(Reading passage begins)
2. A method as in claim 1 , wherein the downloaded files are in Hyper-Text Markup Language (HTML) format.
3. A method as in claim 1 , wherein the processed files are in eXtensible Markup Language (XML) format.
4. A method as in claim 1 , wherein the processed files comprises attributes specified by a catalog data schema.
5. A method as in claim 1 , further comprising:
storing user authentication data for the plurality of vendor catalog web pages, wherein at least two of the vendor web pages require different authentication data to complete a transaction for the corresponding product or service.
6. A method as in claim 5 , wherein:
the rendered data characterizing the identified one or more downloaded files includes data from a first vendor web page requiring first user authentication data that is concurrently displayed in the graphical user interface with data from a second vendor page requiring second user authentication data;
the method further comprises:
receiving user-generated input, via the graphical user interface, selecting a graphical user interface element associated with the first vendor web page;
accessing the first vendor web page using the first user authentication data to purchase a corresponding product or service;
receiving user-generated input, via the graphical user interface, selecting a graphical user interface element associated with the second vendor web page; and
accessing the second vendor web page using the second user authentication data to purchase a corresponding product or service.
7. A method as in claim 1 , wherein the polling is performed by a search engine.
(Reading passage ends)
■ Required work ■
[1] According to the reading passage on vendor catalog web pages, what performs the polling in claim 7?
[2] Decide whether each of these statements agrees with the reading passage, answering yes or no and quoting the words that settle it: (a) In claim 2, the downloaded files are in XML format. (b) In claim 4, the processed files have attributes that a catalog data schema specifies. (c) In claim 5, all of the vendor web pages require the same authentication data to complete a transaction.
(Data under study begins)
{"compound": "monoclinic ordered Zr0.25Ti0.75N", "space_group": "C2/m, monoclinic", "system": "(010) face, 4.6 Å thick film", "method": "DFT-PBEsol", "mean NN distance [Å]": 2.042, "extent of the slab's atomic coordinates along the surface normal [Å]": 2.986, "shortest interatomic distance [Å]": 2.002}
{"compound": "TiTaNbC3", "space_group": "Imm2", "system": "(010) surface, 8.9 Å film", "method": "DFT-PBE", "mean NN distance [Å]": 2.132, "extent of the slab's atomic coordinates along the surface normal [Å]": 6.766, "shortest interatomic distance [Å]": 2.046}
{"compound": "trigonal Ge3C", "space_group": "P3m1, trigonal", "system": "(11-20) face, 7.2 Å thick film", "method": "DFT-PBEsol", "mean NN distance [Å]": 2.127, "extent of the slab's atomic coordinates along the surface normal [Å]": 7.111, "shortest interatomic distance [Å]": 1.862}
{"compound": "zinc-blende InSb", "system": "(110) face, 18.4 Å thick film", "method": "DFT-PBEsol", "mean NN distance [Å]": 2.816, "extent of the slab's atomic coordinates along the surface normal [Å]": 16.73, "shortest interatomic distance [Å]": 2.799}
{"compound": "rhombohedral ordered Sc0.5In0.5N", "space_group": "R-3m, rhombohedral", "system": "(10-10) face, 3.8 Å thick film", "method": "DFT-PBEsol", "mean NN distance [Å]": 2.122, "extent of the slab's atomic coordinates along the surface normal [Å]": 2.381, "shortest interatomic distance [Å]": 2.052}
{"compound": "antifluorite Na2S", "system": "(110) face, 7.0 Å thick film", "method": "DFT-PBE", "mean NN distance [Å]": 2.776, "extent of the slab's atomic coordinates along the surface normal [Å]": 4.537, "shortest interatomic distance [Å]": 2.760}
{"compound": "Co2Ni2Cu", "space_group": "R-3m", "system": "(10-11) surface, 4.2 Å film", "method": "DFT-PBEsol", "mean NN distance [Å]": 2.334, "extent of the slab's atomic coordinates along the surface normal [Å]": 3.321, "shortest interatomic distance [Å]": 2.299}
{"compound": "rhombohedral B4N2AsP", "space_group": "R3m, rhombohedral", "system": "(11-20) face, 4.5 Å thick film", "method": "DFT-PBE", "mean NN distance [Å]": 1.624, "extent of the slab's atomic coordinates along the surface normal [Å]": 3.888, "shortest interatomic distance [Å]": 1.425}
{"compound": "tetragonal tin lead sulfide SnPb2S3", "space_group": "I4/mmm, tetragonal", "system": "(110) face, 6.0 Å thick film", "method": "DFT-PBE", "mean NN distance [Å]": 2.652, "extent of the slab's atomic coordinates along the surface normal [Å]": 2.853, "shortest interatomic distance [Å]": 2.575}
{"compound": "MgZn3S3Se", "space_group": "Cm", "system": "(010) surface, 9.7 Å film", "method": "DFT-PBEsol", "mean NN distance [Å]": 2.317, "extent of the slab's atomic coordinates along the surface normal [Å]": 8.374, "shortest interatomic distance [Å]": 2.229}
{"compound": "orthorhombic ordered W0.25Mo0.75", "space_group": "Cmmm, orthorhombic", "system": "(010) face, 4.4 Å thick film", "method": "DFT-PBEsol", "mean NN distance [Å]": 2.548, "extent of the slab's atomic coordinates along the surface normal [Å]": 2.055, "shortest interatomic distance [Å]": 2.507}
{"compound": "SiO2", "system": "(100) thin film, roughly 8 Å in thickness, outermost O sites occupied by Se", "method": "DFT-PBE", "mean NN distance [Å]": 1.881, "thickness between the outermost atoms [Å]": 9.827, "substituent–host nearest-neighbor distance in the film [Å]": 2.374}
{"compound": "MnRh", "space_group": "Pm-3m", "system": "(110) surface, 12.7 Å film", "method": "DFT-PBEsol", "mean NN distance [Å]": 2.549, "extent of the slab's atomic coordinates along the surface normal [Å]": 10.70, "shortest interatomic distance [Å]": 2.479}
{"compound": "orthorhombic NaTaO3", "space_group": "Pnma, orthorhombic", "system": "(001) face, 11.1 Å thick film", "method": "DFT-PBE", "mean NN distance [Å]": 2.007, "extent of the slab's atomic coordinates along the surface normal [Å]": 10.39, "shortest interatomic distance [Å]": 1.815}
(Data under study ends)
■ Answers by task ■
[1] A search engine.

[2] (a) No: "the downloaded files are in Hyper-Text Markup Language (HTML) format". (b) Yes: "the processed files comprises attributes specified by a catalog data schema". (c) No: "at least two of the vendor web pages require different authentication data to complete a transaction".